Testing Pessimistic Locking Handling with Spring Boot and JPA

September 25, 2020

Testing pessimistic locking handling in JPA is tricky because of the lack of JPA support of LockTimeout by different RDBMS providers. Yet leaving a critical part of the code untested is against the software craftsmanship's principles. In this blog post, I will show you through the medium of 3 GitHub projects how you could test it within Spring Boot Application against Oracle, MySQL and PostgreSQL.

But before that, let's try to identify the user needs for a viable solution:

User Needs For Testing Pessimistic Locking Handling

It should be possible to integrate the solution in most CI pipelines, based on an in-memory database;
It should be possible to test it periodically against the production database, due to the different pessimistic locking specification & implementation between it and the in-memory database, used for testing. Without this, you cannot be 100% sure that it works in production even if the tests work!
It should take advantage of JPA building blocks whenever possible;
Whenever there is a lack of JPA support, the solution should use a common codebase, which allows easy migration between RDBMS providers.

Why Testing Pessimistic Locking Handling Is Important?

Bellow the native support of pessimistic locking by different RDBMS providers (source: first-hand testing):

LockTimeout	Oracle	MySQL	PostgreSQL	H2	Apache Derby
unit of measurement	sec	sec	ms	ms	sec
nowait (or similar)	0	0	1	1	0
min	0	0	1	1	0
max	2.147.483	oo (no internal limit)	2.147.483.647	2.147.483.647	oo (no internal limit)
infinite wait	-1	N/A	0	N/A	N/A
default	-1	50	0	4000	60

Oracle and PostgreSQL, by default, never throw a LockTimeoutException (dangerous!);
MySQL waits up to 50 seconds by default before throwing it (too long!).

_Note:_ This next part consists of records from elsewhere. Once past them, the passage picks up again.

In place of calculations or measurements, all entries below give a machine-learned model's estimate of what the named method would yield. Some random noise has been added.

In this work, the binding energy (positive if they attract) (between neutral defects) for a vacancy–Fe defect pair (Va_Ga–Fe_i) in zinc blende GaP (F-43m) at the surrogate HSE06 hybrid DFT level is 4.8 eV.
Surrogate HSE06 hybrid DFT binding energy (separated minus paired, all defects neutral) for the first-neighbour pair formed by Co substituting for Te and an extra Li atom on the monolayer in single-layer MoTe2: 1.51 eV.
For reference, the surrogate HSE06 hybrid DFT pairing energy (neutral defects, energy released on pairing) for Te on As's site next to Ti on In's site in CuAu-I ordered InGaAs2 (P-4m2, an ordered alloy) is about 0.5 eV.
With exchange and correlation described by surrogate HSE06 hybrid DFT, the binding energy of the complex (positive = bound) for neutral pair from neutral constituents for an O dopant on a C site neighboring a N dopant on a C site (O_C–N_C) in 4H-SiC is 1.6 eV.
In the surrogate HSE06 hybrid DFT description of one Pd atom adsorbed on the sheet next to Re at a site normally held by Mo in single-layer MoS2, the pair stabilization energy (energy saved by combining two neutral defects into a neutral complex) is about 1.7 eV.
The surrogate HSE06 hybrid DFT data give the neutral-pair binding energy (positive when the pair is more stable than its separate neutral parts) for Se occupying one S site immediately neighbouring an added Zr atom on top of the layer in single-layer WS2 as 0.53 eV.
The surrogate HSE06 hybrid DFT binding energy (positive if they attract) (between neutral defects) for Si on O's site next to interstitial Ag in α-Al2O3 (R-3c) is 4.6 eV.
Next is a pair of adjacent defects in single-layer WS2 comprising Co substituting for W and the Ti adatom, where surrogate HSE06 hybrid DFT puts the defect binding energy (pair and separate parts all uncharged, positive means bound) at about 4.3 eV.
The surrogate HSE06 hybrid DFT number for the pairing energy (neutral pair from neutral constituents, energy released on pairing) of a complex of the Zr interstitial and a substitutional N impurity at the O site in tetragonal strontium titanium trioxide (I4/mcm, No. 140) is 3.1 eV.
We report the surrogate HSE06 hybrid DFT E$_{bind}$ (positive = bound) for neutral defects for an aluminum–copper defect pair (Al$_{i}$–Cu$_{La}$) in rhombohedral perovskite lanthanum aluminum oxide as 8.1 eV.
The surrogate HSE06 hybrid DFT data give the binding energy for neutral pair from neutral constituents (> 0 is attractive) for Bi on In's site next to interstitial Ni in CuAu-I ordered InGaAs2 (P-4m2, an ordered alloy) as 0.3 eV.
In the case of a hydrogen–titanium defect pair (Hᵢ–Tiᵢ) in tetragonal TiSrO₃ (I4/mcm, no. 140), the E_bind (isolated defects minus complex) for neutral defects from surrogate HSE06 hybrid DFT is 0.7 eV.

Moreover, when you tune the performance of the system you would need to define custom LockTimeout duration for different queries with pessimistic locking.

🔔 Therefore, if you don't set correct and customizable LockTimeout value for your queries, the overall performance of your system could seriously suffer!

🔔 Even if you consider, given the complexity of pessimistic locking testing, that "manual" testing for pessimistic locking handling is enough 😱 - please re-consider it: In the lifecycle of the project, sooner or later, other developers will make changes to this code. If the pessimistic locking handling implementation is not covered by well-written automated tests, the probability that something will go wrong will increase with time.

Challenges In Finding A Viable Solution

Bellow the JPA support of pessimistic locking by different RDBMS providers (source: first-hand testing):

jpa feature	Oracle	MySQL	PostgreSQL	H2	Apache Derby
LockModeType.PESSIMISTIC_WRITE	x	x	x	x	x
javax.persistence.lock.timeout	x
javax.persistence.lock.timeout=0 (nowait)	x		x
handling of LockTimeoutException	x	x	x		x

The JPA support of LockTimeout is lacking;
The native support of LockTimeout for the observed 6 parameters (unit of measurement, nowait, min, max, infinite wait, default) differs almost completely and its handling requires different code customizations;
Some of the most popular in-memory databases are not handling properly pessimistic locking.

Adding to that...

The lack of complete and reliable documentation on the topic;
The seemingly controversial user-needs for the solution ...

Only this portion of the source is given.